* [Assignment]
From the first line to the last, transcribe the data exactly.

* [Dataset records]
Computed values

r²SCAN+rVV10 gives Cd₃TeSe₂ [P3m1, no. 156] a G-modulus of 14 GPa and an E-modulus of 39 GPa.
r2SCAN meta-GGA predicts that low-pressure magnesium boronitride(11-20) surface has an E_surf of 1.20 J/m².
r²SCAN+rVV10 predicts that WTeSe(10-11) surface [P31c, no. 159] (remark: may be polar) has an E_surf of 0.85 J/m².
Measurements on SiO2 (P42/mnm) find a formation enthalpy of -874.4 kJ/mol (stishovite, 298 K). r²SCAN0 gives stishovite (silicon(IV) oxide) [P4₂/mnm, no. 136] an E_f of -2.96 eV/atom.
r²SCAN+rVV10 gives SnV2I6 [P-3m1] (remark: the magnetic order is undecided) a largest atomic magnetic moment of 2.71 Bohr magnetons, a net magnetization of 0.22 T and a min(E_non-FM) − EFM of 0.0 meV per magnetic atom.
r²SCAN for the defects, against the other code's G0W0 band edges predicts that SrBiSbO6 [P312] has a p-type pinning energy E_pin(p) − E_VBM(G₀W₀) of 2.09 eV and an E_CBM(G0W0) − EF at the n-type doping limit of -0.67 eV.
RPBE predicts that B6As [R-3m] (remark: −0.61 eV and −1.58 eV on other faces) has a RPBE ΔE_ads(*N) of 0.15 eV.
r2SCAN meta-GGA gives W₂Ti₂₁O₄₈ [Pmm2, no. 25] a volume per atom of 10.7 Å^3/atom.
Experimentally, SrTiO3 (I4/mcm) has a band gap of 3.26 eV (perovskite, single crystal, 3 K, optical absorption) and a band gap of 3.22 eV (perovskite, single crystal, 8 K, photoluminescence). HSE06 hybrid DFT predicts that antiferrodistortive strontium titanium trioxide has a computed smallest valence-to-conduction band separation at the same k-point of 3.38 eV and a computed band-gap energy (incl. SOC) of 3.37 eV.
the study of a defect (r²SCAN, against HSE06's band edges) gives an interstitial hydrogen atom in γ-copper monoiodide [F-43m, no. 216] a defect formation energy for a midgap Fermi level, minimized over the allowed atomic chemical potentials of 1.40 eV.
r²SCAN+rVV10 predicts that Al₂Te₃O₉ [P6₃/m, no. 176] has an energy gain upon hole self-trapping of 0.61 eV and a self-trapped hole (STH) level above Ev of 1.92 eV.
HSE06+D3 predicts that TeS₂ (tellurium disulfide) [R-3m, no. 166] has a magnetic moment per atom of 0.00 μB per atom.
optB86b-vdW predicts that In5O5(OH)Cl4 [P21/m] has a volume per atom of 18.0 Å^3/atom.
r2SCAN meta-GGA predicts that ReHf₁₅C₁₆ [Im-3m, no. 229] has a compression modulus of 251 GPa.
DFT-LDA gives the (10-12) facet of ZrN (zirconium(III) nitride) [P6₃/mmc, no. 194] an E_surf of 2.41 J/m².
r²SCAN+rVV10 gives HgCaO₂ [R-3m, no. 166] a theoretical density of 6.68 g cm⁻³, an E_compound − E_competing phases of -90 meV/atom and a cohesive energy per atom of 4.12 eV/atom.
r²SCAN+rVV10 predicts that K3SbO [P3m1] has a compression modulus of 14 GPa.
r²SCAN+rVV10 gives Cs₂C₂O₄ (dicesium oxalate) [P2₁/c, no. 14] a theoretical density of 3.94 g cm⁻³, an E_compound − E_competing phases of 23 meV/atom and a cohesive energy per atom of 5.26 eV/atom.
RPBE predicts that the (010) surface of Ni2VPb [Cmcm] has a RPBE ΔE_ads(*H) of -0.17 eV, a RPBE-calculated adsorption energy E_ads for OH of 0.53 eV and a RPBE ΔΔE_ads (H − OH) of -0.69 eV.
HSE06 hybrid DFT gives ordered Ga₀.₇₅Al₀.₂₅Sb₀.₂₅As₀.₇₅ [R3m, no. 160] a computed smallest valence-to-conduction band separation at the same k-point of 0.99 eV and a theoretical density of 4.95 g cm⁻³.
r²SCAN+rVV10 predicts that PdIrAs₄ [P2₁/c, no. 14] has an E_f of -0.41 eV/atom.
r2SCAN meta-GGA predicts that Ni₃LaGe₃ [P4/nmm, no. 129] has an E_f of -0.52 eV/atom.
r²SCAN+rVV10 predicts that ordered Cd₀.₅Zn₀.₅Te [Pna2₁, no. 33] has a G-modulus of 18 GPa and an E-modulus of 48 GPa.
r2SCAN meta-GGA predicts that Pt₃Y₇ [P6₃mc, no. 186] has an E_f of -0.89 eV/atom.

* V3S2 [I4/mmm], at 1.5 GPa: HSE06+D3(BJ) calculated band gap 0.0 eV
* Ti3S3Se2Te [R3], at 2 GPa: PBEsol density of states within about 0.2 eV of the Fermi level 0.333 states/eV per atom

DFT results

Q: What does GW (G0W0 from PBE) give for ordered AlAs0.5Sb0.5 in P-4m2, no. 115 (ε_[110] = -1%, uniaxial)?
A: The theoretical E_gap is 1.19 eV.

* [Result]
Computed values

r²SCAN+rVV10 gives Cd₃TeSe₂ [P3m1, no. 156] a G-modulus of 14 GPa and an E-modulus of 39 GPa.
r2SCAN meta-GGA predicts that low-pressure magnesium boronitride(11-20) surface has an E_surf of 1.20 J/m².
r²SCAN+rVV10 predicts that WTeSe(10-11) surface [P31c, no. 159] (remark: may be polar) has an E_surf of 0.85 J/m².
Measurements on SiO2 (P42/mnm) find a formation enthalpy of -874.4 kJ/mol (stishovite, 298 K). r²SCAN0 gives stishovite (silicon(IV) oxide) [P4₂/mnm, no. 136] an E_f of -2.96 eV/atom.
r²SCAN+rVV10 gives SnV2I6 [P-3m1] (remark: the magnetic order is undecided) a largest atomic magnetic moment of 2.71 Bohr magnetons, a net magnetization of 0.22 T and a min(E_non-FM) − EFM of 0.0 meV per magnetic atom.
r²SCAN for the defects, against the other code's G0W0 band edges predicts that SrBiSbO6 [P312] has a p-type pinning energy E_pin(p) − E_VBM(G₀W₀) of 2.09 eV and an E_CBM(G0W0) − EF at the n-type doping limit of -0.67 eV.
RPBE predicts that B6As [R-3m] (remark: −0.61 eV and −1.58 eV on other faces) has a RPBE ΔE_ads(*N) of 0.15 eV.
r2SCAN meta-GGA gives W₂Ti₂₁O₄₈ [Pmm2, no. 25] a volume per atom of 10.7 Å^3/atom.
Experimentally, SrTiO3 (I4/mcm) has a band gap of 3.26 eV (perovskite, single crystal, 3 K, optical absorption) and a band gap of 3.22 eV (perovskite, single crystal, 8 K, photoluminescence). HSE06 hybrid DFT predicts that antiferrodistortive strontium titanium trioxide has a computed smallest valence-to-conduction band separation at the same k-point of 3.38 eV and a computed band-gap energy (incl. SOC) of 3.37 eV.
the study of a defect (r²SCAN, against HSE06's band edges) gives an interstitial hydrogen atom in γ-copper monoiodide [F-43m, no. 216] a defect formation energy for a midgap Fermi level, minimized over the allowed atomic chemical potentials of 1.40 eV.
r²SCAN+rVV10 predicts that Al₂Te₃O₉ [P6₃/m, no. 176] has an energy gain upon hole self-trapping of 0.61 eV and a self-trapped hole (STH) level above Ev of 1.92 eV.
HSE06+D3 predicts that TeS₂ (tellurium disulfide) [R-3m, no. 166] has a magnetic moment per atom of 0.00 μB per atom.
optB86b-vdW predicts that In5O5(OH)Cl4 [P21/m] has a volume per atom of 18.0 Å^3/atom.
r2SCAN meta-GGA predicts that ReHf₁₅C₁₆ [Im-3m, no. 229] has a compression modulus of 251 GPa.
DFT-LDA gives the (10-12) facet of ZrN (zirconium(III) nitride) [P6₃/mmc, no. 194] an E_surf of 2.41 J/m².
r²SCAN+rVV10 gives HgCaO₂ [R-3m, no. 166] a theoretical density of 6.68 g cm⁻³, an E_compound − E_competing phases of -90 meV/atom and a cohesive energy per atom of 4.12 eV/atom.
r²SCAN+rVV10 predicts that K3SbO [P3m1] has a compression modulus of 14 GPa.
r²SCAN+rVV10 gives Cs₂C₂O₄ (dicesium oxalate) [P2₁/c, no. 14] a theoretical density of 3.94 g cm⁻³, an E_compound − E_competing phases of 23 meV/atom and a cohesive energy per atom of 5.26 eV/atom.
RPBE predicts that the (010) surface of Ni2VPb [Cmcm] has a RPBE ΔE_ads(*H) of -0.17 eV, a RPBE-calculated adsorption energy E_ads for OH of 0.53 eV and a RPBE ΔΔE_ads (H − OH) of -0.69 eV.
HSE06 hybrid DFT gives ordered Ga₀.₇₅Al₀.₂₅Sb₀.₂₅As₀.₇₅ [R3m, no. 160] a computed smallest valence-to-conduction band separation at the same k-point of 0.99 eV and a theoretical density of 4.95 g cm⁻³.
r²SCAN+rVV10 predicts that PdIrAs₄ [P2₁/c, no. 14] has an E_f of -0.41 eV/atom.
r2SCAN meta-GGA predicts that Ni₃LaGe₃ [P4/nmm, no. 129] has an E_f of -0.52 eV/atom.
r²SCAN+rVV10 predicts that ordered Cd₀.₅Zn₀.₅Te [Pna2₁, no. 33] has a G-modulus of 18 GPa and an E-modulus of 48 GPa.
r2SCAN meta-GGA predicts that Pt₃Y₇ [P6₃mc, no. 186] has an E_f of -0.89 eV/atom.

* V3S2 [I4/mmm], at 1.5 GPa: HSE06+D3(BJ) calculated band gap 0.0 eV
* Ti3S3Se2Te [R3], at 2 GPa: PBEsol density of states within about 0.2 eV of the Fermi level 0.333 states/eV per atom

DFT results

Q: What does GW (G0W0 from PBE) give for ordered AlAs0.5Sb0.5 in P-4m2, no. 115 (ε_[110] = -1%, uniaxial)?
A: The theoretical E_gap is 1.19 eV.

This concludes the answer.